Sociologist David Garland has written in the Washington Post about the contentious issue of the death penalty.
Much of what we think we know about American capital punishment comes from the longstanding debate that surrounds the institution. But in making their opposing claims, death-penalty proponents and their abolitionist adversaries perpetrate myths and half-truths that distort the facts. The United States’ death penalty is not what its supporters — or its opponents — would have us believe.
According to Garland, Americans are not as death-penalty-happy as you may think.
In fact, this country barely uses the death penalty today. Fifteen states and the District of Columbia have abolished capital punishment. Of the 35 “death-penalty states,” one-third rarely sentence anyone to death and another third impose death sentences but rarely carry them out. In many states, the only people to be executed are “volunteers” — death row inmates who abandon an appeals process that would otherwise keep them alive.
And the U.S. has made the practice more humane, though European nations have been quicker to abandon it altogether.
For most of the past 200 years, American states have been on the vanguard of death-penalty reform…The United States led the effort to develop less painful execution techniques, replacing hanging first with the electric chair, then the gas chamber, and finally with lethal injection…It is only in the past 30 years that a gap has opened up, with Europeans abolishing the institution and Americans retaining it in an attenuated form.
Government structure has a lot to do with why nations keep or abolish the death penalty. European leaders have managed to get rid of the death penalty in spite of public approval of the practice.
The United States’ democracy is different.
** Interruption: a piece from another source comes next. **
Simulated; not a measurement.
{"formula": "TlSrInCl6", "space_group": "P-31c", "property": "band gap", "method": {"name": "HSE06, without phonons or spin–orbit coupling, but for the values that name the coupling", "program": "dft"}, "notes": ["HSE06's band edges were sought on its k-mesh, at points where the ground state's bands lie at or near their edges, and where its own levels pointed to a narrower gap. So a place that symmetry doesn't fix is usually taken from those bands, and is only rough.", "The change that spin–orbit coupling makes to the gap is from HSE06 made self-consistent with it.", "In our tests on five halides of Tl or Pb, HSE06's gap with the coupling was 0.4 to 1.0 eV narrower than the measured one.", "Coordinates of k are in the reciprocal axes of the conventional cell."], "structure": {"cell": {"a": 7.173, "c": 12.66}, "sites": [["Tl", "2b", 0, 0, 0], ["Sr", "2c", "1/3", "2/3", 0.25], ["In", "2d", "2/3", "1/3", 0.25], ["Cl", "12i", 0.0379, 0.3884, 0.6335]], "relaxed_in": "r²SCAN+rVV10", "starting_structure": "a calculated one from the Alexandria database"}, "values": {"band_gap_eV": 4.24, "gap_type": "indirect", "valence_top_at": "near k = (0.33, 0.33, 0.43)", "conduction_bottom_at": "M", "least_direct_gap_eV": 4.31, "least_direct_gap_at": "Γ", "band_gap_with_spin_orbit_eV": 4.18, "least_direct_gap_with_spin_orbit_eV": 4.25}, "ground_state": {"method": "r²SCAN+rVV10", "program": "dft", "energy_above_hull_meV_per_atom": 53, "band_gap_eV": 3.62, "band_gap_with_spin_orbit_eV": 3.56, "magnetic_order": "none"}, "notes_on_the_results": {"on_the_method": {"known_error": "In our tests on ten ionic halides to which it gave 4 to 6 eV, HSE06 was 1.1 to 2.6 eV narrower than the measured band gap."}}, "run_times": {"this_property": ["HSE06 single point with band energies, 2 runs (18 atoms, 12 k-points): 22 s (bands at 1 k-point) and 47 s (bands at 4 k-points) on 16 vCPUs (Intel Xeon).", "HSE06+SOC single point with band energies (18 atoms, 12 k-points, bands at 1 k-point): 2.5 min on 32 vCPUs (Intel Xeon).", "Together these used 97 vCPU-minutes."]}}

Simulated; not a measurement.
{"formula": "VCoP", "space_group": "Pnma", "property": "magnetic ground state among collinear orders", "method": {"name": "r²SCAN", "program": "dft", "known_error": "On metals of V to Ni other than oxides and halides in our tests, it told rightly whether a magnet has a net moment or is an antiferromagnet in 82 of 96, made strong magnets' net moments 14% too large on average, and gave moments to 13 of 22 that have no magnetic order."}, "notes": ["The moments are spins alone, and a site's is that within a sphere whose radius is about 0.4 of its atom's shortest bond.", "r²SCAN can give a metal moments that are too large, or that the real one lacks, and can choose the wrong order."], "caution": "Some of these results are doubtful; see the notes after them.", "values": {"magnetic_order": "antiferromagnetic", "kind_of_order_is_decided_in_this_method": true, "net_moment_μB_per_formula_unit": 0.0, "site_moments_μB": {"V": [1.23, -1.23], "Co": [0.14, -0.14]}, "list_of_orders": [{"order": "the ground state's order (spins opposed in all of the V–V pairs at 2.92 Å, all at 3.06 Å and all at 6.31 Å)", "energy_meV_per_magnetic_atom": -26}, {"order": "spins opposed in half of the V–V pairs at 2.92 Å, half at 3.06 Å and half at 6.31 Å (0.6 to 1.1 μB on V)", "energy_meV_per_magnetic_atom": -6.3}, {"order": "spins opposed in none of the V–V pairs at 2.92 Å, half at 3.06 Å and half at 6.31 Å (0.8 μB on V)", "energy_meV_per_magnetic_atom": -3.3}, {"order": "spins opposed in none of the V–V pairs at 2.92 Å, all at 3.06 Å and all at 6.31 Å (0.8 μB on V)", "energy_meV_per_magnetic_atom": -2.9}, {"order": "parallel spins (0.7 μB on V)", "energy_meV_per_magnetic_atom": 0}]}, "structure": {"cell": {"a": 5.818, "b": 3.545, "c": 6.621}, "sites": [["V", "4c", 0.0262, 0.25, 0.1728], ["Co", "4c", 0.1405, 0.25, 0.5619], ["P", "4c", 0.2661, 0.25, 0.8759]], "relaxed_in": "r²SCAN", "starting_structure": "a calculated one from the Materials Project"}, "ground_state": {"method": "r²SCAN", "program": "dft", "energy_above_hull_meV_per_atom": 0}, "notes_on_the_results": {"notes": ["By their coarse meshes of k-points, the list's energies can be several meV off.", "Spins are opposed in all of the V–V pairs at 2.91 Å and in all at 3.08 Å. The spins form alternating (110) layers, 1.5 Å apart.", "This is the lowest state found from 15 collinear starts. The list's distances and energies, per V, are from rougher runs with fewer k-points, on the structure relaxed from parallel spins. With the two compared states relaxed and with the full k-points, this state lies 33 meV per V below parallel spins. The list leaves out further states, from +2.4 up.", "The ground state's bands, in r²SCAN, touch or overlap only slightly, and that functional can close a real gap."]}}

Each state can choose whether to have the death penalty. It’s not a central government decision, as it is in other countries. Our criminal justice system is different, too. In many cases, we elect prosecutors and judges — a politicization of the process that is unheard of elsewhere. In this country, the Supreme Court is the one national institution that has the power to abolish capital punishment throughout the nation.
Finally, whether the death penalty “works” or not to deter crime, Garland says it serves other social purposes.
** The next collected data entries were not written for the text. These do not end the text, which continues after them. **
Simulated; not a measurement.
{"formula": "Ag2HgCdF8", "space_group": "F222", "property": "magnetic ground state among collinear orders", "method": {"name": "r²SCAN", "program": "dft", "known_error": "On insulators without a U in our tests, it told rightly whether a magnet has a net moment or is an antiferromagnet in 124 of 135, missed measured ordered moments by 0.4 μB on average, and gave an order to 9 of 22 that really have none. Its competing phases and elements may have used any of our builds. Put on one zero, their energies agreed within 0.13 meV per atom in nine of ten, but about one magnetic run in fifty ended in another state."}, "notes": ["The moments are spins alone, and a site's is that within a sphere whose radius is about 0.4 of its atom's shortest bond.", "A label such as Ag1 counts that element's sites, in the structure's order.", "The values with spin–orbit coupling rest on a further run, with no atom moved and the spins started along c. All the others leave it out."], "caution": "Some of these results are doubtful; see the notes after them.", "values": {"magnetic_order": "ferromagnetic", "kind_of_order_is_decided_in_this_method": false, "net_moment_μB_per_formula_unit": 2.0, "magnetisation_T": 0.14, "site_moments_μB": {"Ag1": 0.58, "Ag2": 0.58, "F1": 0.1, "F2": 0.1}, "with_spin_orbit": {"sizes_of_spin_moments_μB": {"Ag": 0.57}, "net_spin_moment_μB_per_formula_unit": 1.98}, "without_it_on_the_same_k_points": {"sizes_of_spin_moments_μB": {"Ag": 0.58}, "net_spin_moment_μB_per_formula_unit": 2.0}, "list_of_orders": [{"order": "parallel spins", "energy_meV_per_magnetic_atom": 0}, {"order": "spins opposed in 1/4 of the Ag1–Ag2 pairs at 3.88 Å, half of the Ag1–Ag1 pairs at 5.50 Å and half at 6.55 Å", "energy_meV_per_magnetic_atom": 0.2}, {"order": "spins opposed in half of the Ag1–Ag2 pairs at 3.88 Å, half of the Ag1–Ag1 pairs at 5.50 Å and half at 6.55 Å", "energy_meV_per_magnetic_atom": 0.8}, {"order": "spins opposed in all of the Ag1–Ag2 pairs at 3.88 Å, none of the Ag1–Ag1 pairs at 5.50 Å and none at 6.55 Å", "energy_meV_per_magnetic_atom": 2.6}]}, "structure": {"cell": {"a": 7.206, "b": 8.323, "c": 10.939}, "sites": [["Ag", "4a", 0, 0, 0], ["Ag", "4c", 0.25, 0.25, 0.25], ["Hg", "4d", 0.25, 0.25, 0.75], ["Cd", "4b", 0, 0, 0.5], ["F", "16k", 0.0277, 0.2243, 0.3754], ["F", "16k", 0.228, 0.0231, 0.8787]], "relaxed_in": "r²SCAN", "starting_structure": "a calculated one from the Alexandria database"}, "ground_state": {"method": "r²SCAN", "program": "dft", "energy_above_hull_meV_per_atom": 23}, "notes_on_the_results": {"notes": ["By their coarse meshes of k-points, the list's energies can be several meV off.", "The magnetic order is undecided, since the lowest states are too close to rank with confidence. One of them has opposed spins and no net moment, and the values are for another.", "This is the lowest state found from nine collinear starts. The list's distances and energies, per Ag, are from rougher runs with fewer k-points, on the structure relaxed from parallel spins. With the full k-points, and relaxed only where that promised a gain, the best other state lies 0.2 meV per Ag higher. The gap depends on the order: in r²SCAN and on the same k-points, another state, with opposed spins and no net moment, has a gap that is 0.15 eV wider. The list leaves out further states, from +1.0 up.", "Without a U, the gap in r²SCAN of a compound with moments on an open d shell can be several times too narrow."]}}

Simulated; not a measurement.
{"formula": "Ir2S3", "space_group": "R-3c", "property": "spin–orbit splittings at the band edges", "method": {"name": "r²SCAN with spin–orbit coupling", "program": "dft", "known_error": "In our tests on 11 semiconductors with no atom heavier than tellurium, r²SCAN's split-off energies were typically 5% under the measured ones (in Carrier and Wei, arXiv:cond-mat/0403409), while its gaps are usually too narrow, and its spin splittings have had only one test against measurement (Sakano et al., arXiv:1205.3005)."}, "notes": ["The bands, and so the gap, were made self-consistent with spin–orbit coupling, with no atom moved.", "The crystal has an inversion, which with time reversal keeps every level twofold, so no band's spins are split.", "Coordinates of k are in the reciprocal axes of the conventional cell.", "The remaining notes are on the crystal's structure and ground state.", "The gap in r²SCAN is typically 20 to 30% too narrow, by our tests."], "structure": {"cell": {"a": 5.999, "c": 15.771}, "sites": [["Ir", "12c", 0, 0, 0.1483], ["S", "18e", 0.2969, 0, 0.25]], "relaxed_in": "r²SCAN", "starting_structure": "a calculated one from the Materials Project"}, "values": {"r²SCAN_gap_without_the_coupling_eV": 1.35, "r²SCAN_gap_with_the_coupling_eV": 1.25, "valence_top_at": "Γ", "conduction_bottom_at": "near k = (0.17, 0.42, 1)", "valence_spin_splitting_meV": 0, "valence_spin_splitting_coefficient_α_eV_Å": 0, "conduction_spin_splitting_meV": 0, "conduction_spin_splitting_coefficient_α_eV_Å": 0}, "ground_state": {"method": "r²SCAN", "program": "dft", "energy_above_hull_meV_per_atom": 0, "magnetic_order": "none"}, "notes_on_the_results": {"notes": ["Without the coupling, neither edge is a threefold level that lies clear of the other bands, so no split-off energy is given."]}, "run_times": {"this_property": ["r²SCAN+SOC single point with band energies (10 atoms, 4×4×4 k-mesh, with a search for the band edges over many further k-points): 7 s on 16 vCPUs (AMD EPYC)."]}}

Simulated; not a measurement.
{"formula": "SnTeS4", "space_group": "P2/m", "property": "lattice thermal conductivity", "of": {"temperature_K": 300}, "method": {"name": "harmonic phonons by finite displacements in r²SCAN+rVV10", "program": "Our DFT code for the forces and phonopy 4.13 for the interpolation, with our own scripts for the force constants and sums", "known_error": "In our tests of r²SCAN, 11 of 136 crystals with a measured structure had an imaginary mode, and in 7 crystals whose lowest mode was at 20i to 73i cm⁻¹, VASP's lay within 9 cm⁻¹ of it."}, "notes": ["Wavevectors q are in the reciprocal axes of the conventional cell.", "The values leave out spin–orbit coupling.", "The remaining notes are on the crystal's structure and ground state.", "Without spin–orbit coupling, a narrow gap in r²SCAN+rVV10 of a compound of Sb, Te, Hg or Tl can be too wide as well as too narrow."], "caution": "Some of these results are doubtful; see the notes after them.", "structure": {"cell": {"a": 6.479, "b": 3.724, "c": 5.955, "beta": 89.96}, "sites": [["Sn", "1a", 0, 0, 0], ["Te", "1e", 0.5, 0.5, 0], ["S", "2m", 0.3214, 0, 0.2562], ["S", "2n", 0.1561, 0.5, 0.7513]], "relaxed_in": "r²SCAN+rVV10", "starting_structure": "a calculated one from the Open Quantum Materials Database"}, "values": {"conductivity_W_per_m_K": null}, "ground_state": {"method": "r²SCAN+rVV10", "program": "our DFT code", "energy_above_hull_meV_per_atom": 57, "magnetic_order": "none"}, "notes_on_the_results": {"notes": ["No conductivity was calculated, since the Boltzmann equation needs every phonon to be real.", "There are imaginary modes at 6 of the 8 wavevectors that were calculated. The lowest calculated mode is 75i cm⁻¹ at q = (0, 1/2, 0). It has 61% of its kinetic energy on S and 39% on Te. S moves furthest. So the crystal would distort at 0 K, unless zero-point motion prevents it. Heat can make such a structure stable, which harmonic phonons can't show.", "The remaining notes are on the crystal's structure and ground state.", "The crystal's relaxation moved far from the starting structure."]}, "run_times": {"this_property": ["Our DFT code, r²SCAN+rVV10 single point, 17 runs (6 atoms, 192 k-points): 15 to 29 s each on 4 vCPUs (Intel Xeon), summing to 7.0 min.", "Our DFT code, r²SCAN+rVV10 single point, 42 runs (12 atoms, 96 k-points): 11 to 23 s each on 16 vCPUs (Intel Xeon), summing to 12 min.", "Our DFT code, r²SCAN DFPT permittivity and Born charges with their ground state (6 atoms, 168 k-points, further k-points of its own for the field's response): 51 s on 16 vCPUs (Intel Xeon).", "phonopy, phonon spectrum and thermal properties from given force constants (6 atoms): 2 s on 4 vCPUs (Intel Xeon).", "phonopy, phonon density of states from given force constants (6 atoms): 1 s on 4 vCPUs (Intel Xeon).", "Together these used 3.8 vCPU-hours."]}}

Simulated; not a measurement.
{"formula": "FeTi2(PO4)3", "space_group": "R-3c", "property": "band gap and magnetic moments under pressure", "method": {"name": "r²SCAN+U (U = 2.5 eV on Fe and 1.4 eV on Ti), from cells of slightly less and more volume with the shape and atoms relaxed, at 0 K", "program": "dft", "known_error": "In our tests of r²SCAN on nine mostly stiff crystals without moments, the gap's dE/d ln V was on average 1.0 eV from the measured one and its dE/dP 7 meV per GPa, though a soft crystal's error per GPa can be many times that, and those tests say nothing of a magnet's slopes."}, "notes": ["The remaining notes are on the crystal's structure and ground state.", "In our tests on oxides, the gap in r²SCAN with a U missed measured ones by 0.5 eV on average, and was about as often too wide as too narrow.", "r²SCAN+U can choose the wrong magnetic order, or give one to a crystal that really has none."], "caution": "Some of these results are doubtful; see the notes after them.", "values": {"gap_slope_with_pressure_meV_per_GPa": -0.3, "gap_slope_with_log_volume_eV": 0.05, "least_direct_gap_slope_with_log_volume_eV": -0.13, "log_moment_slope_with_log_volume": 0.11, "hydrostatic_bulk_modulus_GPa": 143}, "structure": {"cell": {"a": 8.633, "c": 20.573}, "sites": [["Fe", "6b", 0, 0, 0], ["Ti", "12c", 0, 0, 0.1433], ["P", "18e", 0.2938, 0, 0.25], ["O", "36f", 0.0071, 0.1965, 0.3107], ["O", "36f", 0.0184, 0.1852, 0.9241]], "relaxed_in": "r²SCAN+U (U = 2.5 eV on Fe and 1.4 eV on Ti)", "starting_structure": "a calculated one from the Materials Project"}, "ground_state": {"method": "r²SCAN+U", "program": "dft", "energy_above_hull_meV_per_atom": 12, "band_gap_eV": 0.27, "magnetic_order": "ferromagnetic", "kind_of_order_is_decided_in_this_method": false}, "notes_on_the_results": {"notes": ["With 1% less and more volume (steps of 0.01 in ln V), and the shape and atoms relaxed, in the same magnetic order, the pressure changes by +1.46 and −1.40 GPa, which is a bulk modulus of 143 GPa. Each 1% of volume changes a by 0.27% and c by 0.46%.", "The r²SCAN+U gap changes by 0 meV when squeezed and by 0 meV when stretched, so dE/d ln V is 0.05 eV and dE/dP is −0.3 meV per GPa.", "The least direct gap changes by +1 meV when squeezed and by −1 meV when stretched, so its dE/d ln V is −0.13 eV and its dE/dP is 0.9 meV per GPa.", "The integral of the spin density's size, which is 0.29 μB per atom, changes by −0.10% when squeezed and by +0.11% when stretched, so d ln m/d ln V is 0.11. The net moment doesn't change.", "A slope of under 1 eV in the volume is within the method's error, so even its sign is unsure.", "The remaining notes are on the crystal's structure and ground state.", "The magnetic order is undecided, since the lowest states are too close to rank with confidence."]}, "run_times": {"this_property": ["r²SCAN+U relaxation in a fixed cell, 5 runs (36 atoms, 108 k-points, spin-polarised): from 28 s (1 step) to 57 s (6 steps) on 16 vCPUs (AMD EPYC), summing to 3.5 min.", "r²SCAN+U single point with band energies, 3 runs (36 atoms, 108 k-points, bands at 62 k-points, spin-polarised): 47 to 57 s each on 16 vCPUs (AMD EPYC), summing to 2.5 min.", "Together these used 96 vCPU-minutes."]}}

In a nation where the prison system is so overused that the currency of imprisonment is largely devalued, the death penalty allows juries to make an emphatically punitive statement. Politicians give voters what they want by enacting capital punishment statutes even when they will never be enforced. Prosecutors use the threat of a death penalty as leverage to elicit plea bargains and cooperation. The news media are drawn to death-penalty cases because they elevate a routine case to a suspenseful drama where life and death are at stake.
We avidly consume these dramatic stories and enjoy the opportunity to engage, once more, in the old and familiar debate. But it’s time to change the terms of that all-too-familiar debate. Getting past the myths and looking at how the death penalty actually operates is one place to start.